Text block Start Marker
Exploring Invented Languages
Language Invention in Early Science Fiction (2) - Percy Greg's - Across the Zodiac (1880)
Several years after Edward Bulwer-Lytton published Vril: The Coming Race (1871) which I explored here, author Percy Greg sat down to write Across the Zodiac: The Story of a Wrecked Record (1880) an early science fiction novel which has been called the originator of the “sword and planet” subgenre of science fiction and is the first science fiction novel set primarily on Mars. It is mainly known for the first documented use of the term astronaut which Greg uses in the novel for the name of his traveller’s spacecraft. But for me the most interesting element in this novel is Greg’s invention of the language Martial - arguably one of the first invented language for aliens in fiction.
Who Was Percy Greg?
Text block End Marker
What the exercise asks:
List every item that the text on Percy Greg's Across the Zodiac describes using the word "first".
Information supplied Start Marker
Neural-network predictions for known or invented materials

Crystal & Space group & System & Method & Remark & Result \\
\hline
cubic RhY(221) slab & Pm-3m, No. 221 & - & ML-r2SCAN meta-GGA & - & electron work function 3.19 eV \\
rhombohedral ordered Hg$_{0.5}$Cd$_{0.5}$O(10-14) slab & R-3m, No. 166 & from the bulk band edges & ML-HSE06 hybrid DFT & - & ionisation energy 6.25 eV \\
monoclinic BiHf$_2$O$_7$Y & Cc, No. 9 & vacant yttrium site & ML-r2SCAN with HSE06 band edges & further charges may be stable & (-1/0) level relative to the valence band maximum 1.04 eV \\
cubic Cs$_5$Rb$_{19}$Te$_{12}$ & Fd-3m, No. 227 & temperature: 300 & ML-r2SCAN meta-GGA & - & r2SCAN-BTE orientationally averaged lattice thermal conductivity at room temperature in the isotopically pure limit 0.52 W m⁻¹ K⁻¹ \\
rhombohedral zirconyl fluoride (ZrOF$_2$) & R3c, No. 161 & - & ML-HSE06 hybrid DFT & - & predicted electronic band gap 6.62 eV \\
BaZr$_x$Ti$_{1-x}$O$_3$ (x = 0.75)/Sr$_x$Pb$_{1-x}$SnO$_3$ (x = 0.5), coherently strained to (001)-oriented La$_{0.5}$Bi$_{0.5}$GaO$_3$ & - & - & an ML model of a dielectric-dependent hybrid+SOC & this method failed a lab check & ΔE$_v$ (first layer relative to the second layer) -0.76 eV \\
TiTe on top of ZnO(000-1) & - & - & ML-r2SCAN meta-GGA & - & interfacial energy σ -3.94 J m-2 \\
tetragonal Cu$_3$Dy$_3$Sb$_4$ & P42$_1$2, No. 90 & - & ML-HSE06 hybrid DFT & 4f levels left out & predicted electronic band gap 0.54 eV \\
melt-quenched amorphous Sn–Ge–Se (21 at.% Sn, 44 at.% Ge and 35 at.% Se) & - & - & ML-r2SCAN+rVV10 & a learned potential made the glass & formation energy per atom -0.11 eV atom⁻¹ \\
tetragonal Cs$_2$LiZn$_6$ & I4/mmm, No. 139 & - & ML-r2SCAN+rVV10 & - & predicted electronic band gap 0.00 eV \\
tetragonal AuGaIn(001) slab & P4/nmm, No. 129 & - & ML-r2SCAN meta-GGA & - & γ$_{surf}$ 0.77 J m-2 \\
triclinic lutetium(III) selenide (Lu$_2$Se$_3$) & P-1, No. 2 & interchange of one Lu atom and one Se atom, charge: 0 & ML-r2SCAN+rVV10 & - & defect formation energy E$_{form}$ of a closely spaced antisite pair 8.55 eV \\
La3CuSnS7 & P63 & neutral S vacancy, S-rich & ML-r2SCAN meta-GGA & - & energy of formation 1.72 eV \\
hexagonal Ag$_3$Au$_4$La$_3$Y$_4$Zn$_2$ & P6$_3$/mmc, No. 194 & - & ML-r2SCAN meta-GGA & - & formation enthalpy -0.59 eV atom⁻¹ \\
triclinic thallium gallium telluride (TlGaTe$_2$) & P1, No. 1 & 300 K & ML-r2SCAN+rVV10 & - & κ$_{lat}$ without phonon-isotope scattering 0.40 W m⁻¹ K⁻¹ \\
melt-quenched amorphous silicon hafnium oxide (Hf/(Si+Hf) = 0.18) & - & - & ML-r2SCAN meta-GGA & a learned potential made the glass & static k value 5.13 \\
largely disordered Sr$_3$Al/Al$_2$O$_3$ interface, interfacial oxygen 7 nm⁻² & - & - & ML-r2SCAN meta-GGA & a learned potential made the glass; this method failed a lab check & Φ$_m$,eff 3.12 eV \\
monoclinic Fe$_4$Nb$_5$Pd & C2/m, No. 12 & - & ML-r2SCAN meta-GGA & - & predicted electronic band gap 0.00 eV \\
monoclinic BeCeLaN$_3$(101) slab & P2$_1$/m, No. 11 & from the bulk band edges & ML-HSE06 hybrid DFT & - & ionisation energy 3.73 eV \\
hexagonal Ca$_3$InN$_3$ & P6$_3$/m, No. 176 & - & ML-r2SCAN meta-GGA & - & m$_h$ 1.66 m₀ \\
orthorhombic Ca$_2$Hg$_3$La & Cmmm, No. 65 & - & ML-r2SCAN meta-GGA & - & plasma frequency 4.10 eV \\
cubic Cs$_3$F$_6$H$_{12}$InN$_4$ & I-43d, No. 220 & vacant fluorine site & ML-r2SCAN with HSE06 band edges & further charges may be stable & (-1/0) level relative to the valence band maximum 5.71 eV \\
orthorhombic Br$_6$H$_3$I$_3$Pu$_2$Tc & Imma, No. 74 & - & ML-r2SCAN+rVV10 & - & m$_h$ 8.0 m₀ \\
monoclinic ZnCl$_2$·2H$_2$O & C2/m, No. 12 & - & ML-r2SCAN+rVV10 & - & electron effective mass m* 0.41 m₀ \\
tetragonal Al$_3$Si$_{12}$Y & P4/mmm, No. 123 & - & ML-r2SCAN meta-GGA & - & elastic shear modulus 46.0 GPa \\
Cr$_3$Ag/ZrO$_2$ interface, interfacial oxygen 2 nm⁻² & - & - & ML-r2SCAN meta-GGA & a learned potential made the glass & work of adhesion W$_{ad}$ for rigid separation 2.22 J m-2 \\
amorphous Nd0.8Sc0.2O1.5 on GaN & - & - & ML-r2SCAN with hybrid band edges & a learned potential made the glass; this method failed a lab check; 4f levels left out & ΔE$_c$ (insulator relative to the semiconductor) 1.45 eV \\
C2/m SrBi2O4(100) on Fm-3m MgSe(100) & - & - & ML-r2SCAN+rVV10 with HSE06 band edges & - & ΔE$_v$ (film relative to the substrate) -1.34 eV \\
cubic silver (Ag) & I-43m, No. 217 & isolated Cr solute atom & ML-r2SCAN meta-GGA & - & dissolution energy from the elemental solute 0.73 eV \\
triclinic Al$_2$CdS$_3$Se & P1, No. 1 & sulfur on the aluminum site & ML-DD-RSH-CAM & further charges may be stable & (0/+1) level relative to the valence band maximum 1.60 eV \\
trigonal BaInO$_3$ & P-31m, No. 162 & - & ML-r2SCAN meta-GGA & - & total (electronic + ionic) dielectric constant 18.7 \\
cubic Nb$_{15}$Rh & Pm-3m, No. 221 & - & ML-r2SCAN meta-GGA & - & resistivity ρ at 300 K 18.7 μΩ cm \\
Information supplied End Marker
Information supplied Start Marker
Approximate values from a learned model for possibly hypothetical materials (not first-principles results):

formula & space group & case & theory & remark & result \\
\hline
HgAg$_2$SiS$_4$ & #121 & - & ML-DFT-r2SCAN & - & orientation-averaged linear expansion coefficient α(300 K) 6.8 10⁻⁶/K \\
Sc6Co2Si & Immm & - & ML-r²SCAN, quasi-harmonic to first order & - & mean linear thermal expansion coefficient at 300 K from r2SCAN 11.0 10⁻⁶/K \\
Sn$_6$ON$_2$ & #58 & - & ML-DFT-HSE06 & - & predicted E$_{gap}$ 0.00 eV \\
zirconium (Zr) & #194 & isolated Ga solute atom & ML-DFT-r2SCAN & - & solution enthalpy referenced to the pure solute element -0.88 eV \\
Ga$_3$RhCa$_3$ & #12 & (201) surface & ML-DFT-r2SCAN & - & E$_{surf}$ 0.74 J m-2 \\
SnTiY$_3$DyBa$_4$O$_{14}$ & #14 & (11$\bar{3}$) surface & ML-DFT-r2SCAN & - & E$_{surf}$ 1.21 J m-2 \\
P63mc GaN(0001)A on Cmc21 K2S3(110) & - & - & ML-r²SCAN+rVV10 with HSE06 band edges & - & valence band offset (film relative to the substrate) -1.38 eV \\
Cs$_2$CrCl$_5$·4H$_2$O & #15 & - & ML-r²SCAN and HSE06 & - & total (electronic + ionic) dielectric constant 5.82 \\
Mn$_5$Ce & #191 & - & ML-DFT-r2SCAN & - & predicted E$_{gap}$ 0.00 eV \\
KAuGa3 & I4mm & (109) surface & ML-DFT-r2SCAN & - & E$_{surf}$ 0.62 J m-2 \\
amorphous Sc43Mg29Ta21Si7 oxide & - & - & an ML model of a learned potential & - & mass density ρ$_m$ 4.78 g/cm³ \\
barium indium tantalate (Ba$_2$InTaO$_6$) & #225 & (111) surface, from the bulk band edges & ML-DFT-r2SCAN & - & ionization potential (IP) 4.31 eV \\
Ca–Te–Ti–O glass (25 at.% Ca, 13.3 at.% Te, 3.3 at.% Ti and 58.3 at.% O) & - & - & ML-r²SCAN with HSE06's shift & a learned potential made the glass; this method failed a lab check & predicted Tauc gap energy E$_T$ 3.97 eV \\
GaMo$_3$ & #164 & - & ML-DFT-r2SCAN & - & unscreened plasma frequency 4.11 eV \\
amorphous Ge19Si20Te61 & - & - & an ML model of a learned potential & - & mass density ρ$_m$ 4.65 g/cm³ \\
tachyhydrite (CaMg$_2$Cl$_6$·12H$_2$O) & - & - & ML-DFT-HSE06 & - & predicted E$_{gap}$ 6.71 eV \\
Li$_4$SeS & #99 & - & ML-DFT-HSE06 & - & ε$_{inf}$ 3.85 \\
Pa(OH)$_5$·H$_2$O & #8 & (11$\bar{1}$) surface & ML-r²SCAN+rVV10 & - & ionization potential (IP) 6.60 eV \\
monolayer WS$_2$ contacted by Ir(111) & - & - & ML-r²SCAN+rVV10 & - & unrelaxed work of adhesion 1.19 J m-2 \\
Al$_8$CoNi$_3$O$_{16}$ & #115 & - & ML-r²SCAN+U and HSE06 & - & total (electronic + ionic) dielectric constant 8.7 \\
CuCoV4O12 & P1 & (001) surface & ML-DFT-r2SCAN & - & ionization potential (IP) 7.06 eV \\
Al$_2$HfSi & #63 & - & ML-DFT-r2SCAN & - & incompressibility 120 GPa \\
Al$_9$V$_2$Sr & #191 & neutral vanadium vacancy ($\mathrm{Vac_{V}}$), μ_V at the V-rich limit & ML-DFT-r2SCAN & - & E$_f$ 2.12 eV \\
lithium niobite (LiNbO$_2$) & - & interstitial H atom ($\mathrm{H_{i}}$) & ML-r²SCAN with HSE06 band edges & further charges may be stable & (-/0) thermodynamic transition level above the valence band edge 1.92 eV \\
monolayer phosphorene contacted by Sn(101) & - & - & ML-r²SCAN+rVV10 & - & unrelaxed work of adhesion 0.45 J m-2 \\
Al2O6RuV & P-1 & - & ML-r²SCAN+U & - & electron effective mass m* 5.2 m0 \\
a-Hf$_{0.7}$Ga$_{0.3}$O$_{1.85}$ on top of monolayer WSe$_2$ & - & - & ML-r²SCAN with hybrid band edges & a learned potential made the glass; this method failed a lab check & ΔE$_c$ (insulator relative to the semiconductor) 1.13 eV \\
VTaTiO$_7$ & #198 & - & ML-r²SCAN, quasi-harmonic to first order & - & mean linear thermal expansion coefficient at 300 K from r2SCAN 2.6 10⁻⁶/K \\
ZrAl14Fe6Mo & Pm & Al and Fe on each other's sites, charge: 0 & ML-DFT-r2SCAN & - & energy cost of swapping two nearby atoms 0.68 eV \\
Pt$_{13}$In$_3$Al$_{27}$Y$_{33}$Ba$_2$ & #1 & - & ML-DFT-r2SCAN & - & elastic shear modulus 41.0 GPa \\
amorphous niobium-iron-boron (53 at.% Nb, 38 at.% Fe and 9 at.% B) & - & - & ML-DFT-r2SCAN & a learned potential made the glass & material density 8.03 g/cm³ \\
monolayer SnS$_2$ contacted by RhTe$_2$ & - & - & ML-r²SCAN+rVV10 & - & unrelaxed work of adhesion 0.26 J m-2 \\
Information supplied End Marker
Exercise response:
- The first science fiction novel set primarily on Mars (Across the Zodiac)
- The first documented use of the term astronaut
- Arguably one of the first invented languages for aliens in fiction (Martial)